Dear Colleague: Welcome to volume 21(3) of Intelligent Data Analysis (IDA) Journal.

This issue of the IDA journal, containing 14 articles, represents a combination of 9 regular articles as well as 5 papers from MCPR (Mexican Conference of Pattern Recognition) 2015. These articles cover a wide range of topics related to the theoretical and applied research in the field of Intelligent Data Analysis.

The first three articles of this issue are about various aspects of data preprocessing and classification. In the first article, Schclar et al. present an approach for the construction of ensemble classifiers based on dimensionality reduction in which ensemble members are trained based on dimension-reduced versions of the training set. The authors also present a multi-strategy ensemble which combines AdaBoost and Diffusion Maps. In their comparison that is made with the Bagging, AdaBoost, Rotation Forest ensemble classifiers, using a large number of benchmark datasets, the authors’ results show that their proposed algorithms were superior in many cases to other algorithms. Vinh and Anh in the second article of this issue argue that in time series classification the one nearest neighbor with Dynamic Time Warping measure in most cases outperforms more advanced classification algorithms. They further emphasize that instance reduction is one of the approaches to improve time and space efficiency of nearest neighbor classifier for time series data. The authors propose a two step approach for instance reduction in time series classification. The main idea behind this method is that if one can compress the two time series by the Minimum Description Length principle, one can combine them into one time series. The authors empirically compare their proposed method with methods, such as INSIGHT and Naïve Rank Reduction. Their experimental results show that this method can outperform INSIGHT and Naïve Rank Reduction in many datasets. Badjiadji et al. in the last article of this group argue that One-Class Classifiers (OCC) have been widely used to learn without counterexamples and their extension for multi-class implementation offers an open scheme which allows adding new classes. However, using OCCs for the multi-class implementation usually achieves less accuracy than the usual multi-class implementations. To overcome this problem, the authors propose combining different types of OCC for multi-class classification by means a new Dynamic Weighted Average (DWA) combination rule. Their experimental results conducted on several real-world datasets prove the effectiveness of their proposed approach where the DWA rule achieves the best results against fixed rules as well as the decision template.

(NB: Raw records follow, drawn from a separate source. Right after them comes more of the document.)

First-principles data

* VZrN₂ [P6̄m2]: DFT (PBE) density of states within about 0.2 eV of the Fermi level 0.652 states/eV per atom, mean Fermi velocity 3.522 10⁵ m/s, Drude plasma energy (mean over directions) 4.524 eV, Drude plasma energy (in the basal plane) 3.677 eV, Drude plasma energy (along c) 5.861 eV, resistivity times mean free path, ρλ (mean over directions) 9.453 10⁻¹⁶ Ω m²
* CrZrN₂ [R3̄m]: DFT (LDA) density of states within about 0.2 eV of the Fermi level 0.247 states/eV per atom, mean Fermi velocity 5.222 10⁵ m/s, spin polarisation near the Fermi level -66.78 %, largest spin moment on one atom 1.996 μB
* VZnBaO₄ [I4mm]: rev-vdW-DF2 density of states within about 0.2 eV of the Fermi level 0.390 states/eV per atom
* PbPdAu₂O₄ [I4̄m2]: DFT (PBE) density of states within about 0.2 eV of the Fermi level 0.356 states/eV per atom
* Sn₂Co₃S₂ [R3̄m], ε_biax = -3% in the (112̄0) plane, all other strains zero: DFT (PBEsol) density of states within about 0.2 eV of the Fermi level 0.505 states/eV per atom, spin polarisation near the Fermi level 20.74 %, largest spin moment on one atom 0.294 μB, energy relative to the unstrained cell 28.53 meV/atom, mean in-plane stress, positive in tension -10.68 GPa; vs experiment: unstrained Sn2Co3S2 (rhombohedral shandite-type kagome, R-3m): ordered moment = 0.269 μB (for Co, 2 K, neutron powder diffraction)
* AsTe [Fm-3m], -0.5% biaxial strain in the (001) plane: DFT (PBE) density of states within about 0.2 eV of the Fermi level 0.513 states/eV per atom, mean Fermi velocity 15.14 10⁵ m/s
* NiAs-type MoN [P63/mmc]: DFT (PBEsol) density of states within about 0.2 eV of the Fermi level 0.796 states/eV per atom, mean Fermi velocity 3.680 10⁵ m/s
* Ni₂PdMn [I4/mmm]: SCAN density of states within about 0.2 eV of the Fermi level 0.932 states/eV per atom, mean Fermi velocity 2.704 10⁵ m/s, spin polarisation near the Fermi level -67.75 %, largest spin moment on one atom 3.897 μB
* WMnC₂ [Amm2]: DFT (PBEsol) density of states within about 0.2 eV of the Fermi level 0.439 states/eV per atom, mean Fermi velocity 3.939 10⁵ m/s
* NbPBr [P6̄m2]: vdW-DF-C09 density of states within about 0.2 eV of the Fermi level 0.458 states/eV per atom
* CuNi₃Co₄ [Pmmm], under an applied pressure of 2 GPa: AM05 density of states within about 0.2 eV of the Fermi level 1.182 states/eV per atom, spin polarisation near the Fermi level -71.79 %, largest spin moment on one atom 1.600 μB
* rocksalt ZrN [Fm3̄m]: DFT (LDA) density of states within about 0.2 eV of the Fermi level 0.318 states/eV per atom, mean Fermi velocity 10.58 10⁵ m/s
* VBaSe₃ [P6₃/mmc], without spin polarization: WC density of states within about 0.2 eV of the Fermi level 1.073 states/eV per atom
* AsSb₃ [Cm]: DFT (r2SCAN) (remark: doubtful) density of states within about 0.2 eV of the Fermi level 0.052 states/eV per atom
* NiPt₂ZrGe₄ [Pm]: DFT (PBE) density of states within about 0.2 eV of the Fermi level 0.544 states/eV per atom
* WVSe₄, 2D sheet: DFT (LDA) density of states within about 0.2 eV of the Fermi level 0.429 states/eV per atom
* CdPdMgLi [F4̄3m]: LDA (VWN) density of states within about 0.2 eV of the Fermi level 0.371 states/eV per atom, mean Fermi velocity 9.208 10⁵ m/s
* OsCaO₂Se [P4/mmm], under an applied pressure of 9 GPa: DFT (PBE) (remark: doubtful) density of states within about 0.2 eV of the Fermi level 0.435 states/eV per atom
* FeVC [P3m1]: DFT (r2SCAN) density of states within about 0.2 eV of the Fermi level 0.677 states/eV per atom, mean Fermi velocity 2.753 10⁵ m/s, spin polarisation near the Fermi level 26.31 %, largest spin moment on one atom 1.843 μB
* Sr2NbTiO6 [P4/mmm], +1.5% biaxial strain in the (110) plane: DFT (PBEsol) (remark: doubtful: the k-mesh, or the interpolation on it, may be too coarse) density of states within about 0.2 eV of the Fermi level 0.195 states/eV per atom
* InS [Fm-3m], on the lattice of InSe: DFT (LDA) density of states within about 0.2 eV of the Fermi level 0.580 states/eV per atom, mean Fermi velocity 6.763 10⁵ m/s
* BiO₂ [P4₂/mnm], under an applied pressure of 8 GPa: DFT (LDA) density of states within about 0.2 eV of the Fermi level 0.346 states/eV per atom
* WReTe4, sheet: DFT (LDA) density of states within about 0.2 eV of the Fermi level 0.347 states/eV per atom
* Na₂Br₃ [R3̄c]: PW91 density of states within about 0.2 eV of the Fermi level 0.836 states/eV per atom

The next two articles are on clustering in IDA. Vu and Labroche, in the first article of this group, explain that active learning for semi-supervised clustering allows algorithms to solicit a domain expert to provide side information as instances constraints, such as a set of labeled instances called seeds. The authors further argue that active methods suffer from several limitations, such as: (i) being tailored for only one specific clustering paradigm or cluster shape and size, (ii) being counter-productive if the seeds are not selected in an appropriate manner and, (iii) require to work efficiently with minimal expert supervision. The authors propose a new active seed selection algorithm that relies on a k-nearest neighbors structure to locate dense potential clusters and efficiently query and propagate expert information. Their comparative experiments conducted on real data sets show the efficiency of this new approach compared to existing ones. Zahid et al. in the next article of this group argue that mining web usage data of e-business organizations is essential to provide knowledge about clients’ web utilization patterns and because of non-deterministic web access behavior of web clients, web user session data is usually noisy and imperfect. The authors propose a robust Fuzzy c-Least Medians (FCLMdn) clustering framework to deal with the user session data contaminated with noise and outlier user session objects. Their results indicate that quality of user session clusters formed using FCLMdn algorithm is much better than those using other algorithms in terms of various cluster validity indices.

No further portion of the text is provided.